● **EXCERPT PROVIDED**:
......

I have been wracking my brain for days now as to how I can iterate through the results, store a pair of values in a list (or two separate lists tied together somehow) where one value is the sum of all the priority values for each location and the other value is a distinct location value (i.e., as the results are looped through, it will not create another list item with the same location value that has been used before, HOWEVER, it does still need the sum of all of the other priority values from locations that ARE identical). Also, the results need to be ordered by priority in Descending order (hence the problem with using two lists).
EXAMPLE:
EDIT: I forgot, the preserved value should be the value from the row with the highest priority from the sql query.
If I had the following results:
location priority value
--------------------------------------------------------------------------------
page1 1 some text!
page2 3 more text!
page2 4 even more text!
page3 3 text again
page3 1 text
page3 1 still more text!
page4 6 text
If I was able to do what I wanted I would be able to achieve something like this after iteration (and in this order):
location priority value
--------------------------------------------------------------------------------
page2 7 even more text!
page4 6 text
page3 5 text again
page1 1 some text!
I have done research after research after research but absolutely nothing really even gets close to solving this dilemma.
Is what I'm asking too tough for even the powerful C# language?
THINGS I HAVE CONSIDERED:
Looping through the sql results and checking each location for repeats, adding together all priority values as I go, and storing these two plus value in two or three separate lists.
Why I still need help
I can't use a foreach because the logic didn't pan out, and I can't use a for loop because I can't access an IEnumerable (or whatever type it is that stores what's returned from Database.Open.Query() by index. (this makes sense, of course). Also, I need to sort on priority, but can't get one list out of sync with the others.
Using LINQ to select and store what I need
Why I still need help
I don't know LINQ (at all!) mainly because I don't understand lambda expressions (no matter HOW MUCH I read up about it).
Using an instantiated class to store the name/value pairs
Why I still need help
Not only do I expect sorting on this sort of thing to be impossible, and while I do now how to use .cs files in my C#.net webpages with WebMatrix environment, I have mainly only ever used static classes and would also need a little refresher course on constructors and how to set this up appropriately.

......

● **EXERCISE**:
In the forum post about combining priority values by location, which row of the SQL query should the preserved value come from?

......

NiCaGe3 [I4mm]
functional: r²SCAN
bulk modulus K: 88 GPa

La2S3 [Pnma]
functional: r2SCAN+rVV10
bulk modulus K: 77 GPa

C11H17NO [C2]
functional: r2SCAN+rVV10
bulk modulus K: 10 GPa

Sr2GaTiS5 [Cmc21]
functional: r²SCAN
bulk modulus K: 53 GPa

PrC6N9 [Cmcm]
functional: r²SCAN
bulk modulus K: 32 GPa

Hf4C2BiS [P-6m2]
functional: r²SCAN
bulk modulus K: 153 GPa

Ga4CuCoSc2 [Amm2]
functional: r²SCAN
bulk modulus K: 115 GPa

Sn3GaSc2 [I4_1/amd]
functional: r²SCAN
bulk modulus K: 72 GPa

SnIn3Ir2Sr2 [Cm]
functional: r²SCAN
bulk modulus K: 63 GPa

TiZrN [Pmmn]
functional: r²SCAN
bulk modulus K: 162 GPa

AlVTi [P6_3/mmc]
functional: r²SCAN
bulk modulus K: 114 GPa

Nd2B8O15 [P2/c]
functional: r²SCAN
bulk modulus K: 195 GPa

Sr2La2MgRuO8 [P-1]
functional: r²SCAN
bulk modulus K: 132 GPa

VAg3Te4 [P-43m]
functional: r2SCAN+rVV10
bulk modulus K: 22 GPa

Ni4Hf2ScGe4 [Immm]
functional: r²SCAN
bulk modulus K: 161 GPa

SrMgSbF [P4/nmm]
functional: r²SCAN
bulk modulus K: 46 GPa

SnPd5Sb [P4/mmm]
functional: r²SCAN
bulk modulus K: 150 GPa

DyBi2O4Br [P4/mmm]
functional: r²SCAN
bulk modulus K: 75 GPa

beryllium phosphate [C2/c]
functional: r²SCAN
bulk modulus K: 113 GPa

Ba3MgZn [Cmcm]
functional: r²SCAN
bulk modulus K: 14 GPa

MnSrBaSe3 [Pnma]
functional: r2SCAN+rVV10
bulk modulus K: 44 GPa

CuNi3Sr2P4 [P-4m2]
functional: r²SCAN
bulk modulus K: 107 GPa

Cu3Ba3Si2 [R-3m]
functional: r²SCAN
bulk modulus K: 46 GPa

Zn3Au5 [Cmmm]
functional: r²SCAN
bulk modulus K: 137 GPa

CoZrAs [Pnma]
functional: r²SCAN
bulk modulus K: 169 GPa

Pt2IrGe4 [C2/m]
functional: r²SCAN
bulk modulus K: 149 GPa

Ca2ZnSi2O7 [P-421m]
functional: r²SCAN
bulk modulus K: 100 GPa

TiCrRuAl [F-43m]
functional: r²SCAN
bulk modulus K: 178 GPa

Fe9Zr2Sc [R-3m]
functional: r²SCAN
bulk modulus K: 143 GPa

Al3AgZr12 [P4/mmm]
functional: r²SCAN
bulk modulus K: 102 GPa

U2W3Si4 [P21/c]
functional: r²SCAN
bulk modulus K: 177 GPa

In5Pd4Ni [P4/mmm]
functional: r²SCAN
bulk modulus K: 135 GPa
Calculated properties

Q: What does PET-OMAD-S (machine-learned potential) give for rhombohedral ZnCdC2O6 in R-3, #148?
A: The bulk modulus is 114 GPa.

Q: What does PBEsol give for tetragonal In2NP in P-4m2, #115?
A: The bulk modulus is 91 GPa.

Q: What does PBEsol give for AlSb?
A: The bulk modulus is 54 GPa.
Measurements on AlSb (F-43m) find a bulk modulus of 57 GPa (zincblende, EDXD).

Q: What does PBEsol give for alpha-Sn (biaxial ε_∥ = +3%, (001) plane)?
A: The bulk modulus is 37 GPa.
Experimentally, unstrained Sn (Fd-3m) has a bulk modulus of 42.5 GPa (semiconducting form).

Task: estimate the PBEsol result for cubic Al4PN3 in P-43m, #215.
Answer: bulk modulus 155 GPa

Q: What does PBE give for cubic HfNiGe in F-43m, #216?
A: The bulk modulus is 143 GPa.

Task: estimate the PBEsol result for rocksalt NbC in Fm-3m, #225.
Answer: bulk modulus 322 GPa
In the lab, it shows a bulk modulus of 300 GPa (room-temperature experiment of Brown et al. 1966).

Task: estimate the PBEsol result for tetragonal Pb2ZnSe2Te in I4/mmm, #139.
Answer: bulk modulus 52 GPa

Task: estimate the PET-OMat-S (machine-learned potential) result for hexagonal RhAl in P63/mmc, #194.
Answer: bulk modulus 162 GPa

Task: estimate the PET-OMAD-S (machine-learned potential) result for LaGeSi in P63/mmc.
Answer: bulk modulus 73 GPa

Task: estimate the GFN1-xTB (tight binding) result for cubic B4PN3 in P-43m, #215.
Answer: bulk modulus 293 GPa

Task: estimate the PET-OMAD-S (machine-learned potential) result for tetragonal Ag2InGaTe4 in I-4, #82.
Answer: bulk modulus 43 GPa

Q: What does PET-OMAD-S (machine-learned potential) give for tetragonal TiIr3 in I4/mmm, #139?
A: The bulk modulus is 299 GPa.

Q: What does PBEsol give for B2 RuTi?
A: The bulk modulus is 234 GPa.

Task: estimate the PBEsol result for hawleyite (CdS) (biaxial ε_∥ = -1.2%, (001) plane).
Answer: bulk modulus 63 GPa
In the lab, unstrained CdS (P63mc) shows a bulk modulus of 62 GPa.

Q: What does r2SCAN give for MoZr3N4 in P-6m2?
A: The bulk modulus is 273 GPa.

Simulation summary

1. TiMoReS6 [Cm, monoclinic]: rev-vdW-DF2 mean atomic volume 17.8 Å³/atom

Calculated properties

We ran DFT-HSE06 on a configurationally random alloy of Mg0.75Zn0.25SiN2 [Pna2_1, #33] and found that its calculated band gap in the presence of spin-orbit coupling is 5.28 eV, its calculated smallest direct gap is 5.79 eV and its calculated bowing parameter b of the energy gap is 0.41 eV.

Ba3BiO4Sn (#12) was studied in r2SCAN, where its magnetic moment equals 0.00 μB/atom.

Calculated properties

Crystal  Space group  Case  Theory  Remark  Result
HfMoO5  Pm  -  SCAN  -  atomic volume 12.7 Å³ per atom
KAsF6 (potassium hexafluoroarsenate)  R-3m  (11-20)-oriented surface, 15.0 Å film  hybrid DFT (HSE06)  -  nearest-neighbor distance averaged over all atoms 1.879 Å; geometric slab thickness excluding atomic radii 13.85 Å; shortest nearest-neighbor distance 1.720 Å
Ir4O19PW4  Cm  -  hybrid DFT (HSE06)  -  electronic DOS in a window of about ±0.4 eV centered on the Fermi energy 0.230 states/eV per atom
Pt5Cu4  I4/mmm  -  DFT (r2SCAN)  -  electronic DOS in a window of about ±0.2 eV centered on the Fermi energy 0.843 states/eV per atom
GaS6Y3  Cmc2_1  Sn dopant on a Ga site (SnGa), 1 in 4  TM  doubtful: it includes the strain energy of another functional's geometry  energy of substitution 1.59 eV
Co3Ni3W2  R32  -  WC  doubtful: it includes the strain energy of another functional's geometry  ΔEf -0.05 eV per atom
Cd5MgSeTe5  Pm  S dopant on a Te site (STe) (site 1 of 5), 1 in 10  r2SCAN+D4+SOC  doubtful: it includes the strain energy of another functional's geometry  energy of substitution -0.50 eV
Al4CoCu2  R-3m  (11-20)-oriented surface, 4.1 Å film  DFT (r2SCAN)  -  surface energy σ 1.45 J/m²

......

● **YOUR SOLUTION**:
The row with the highest priority.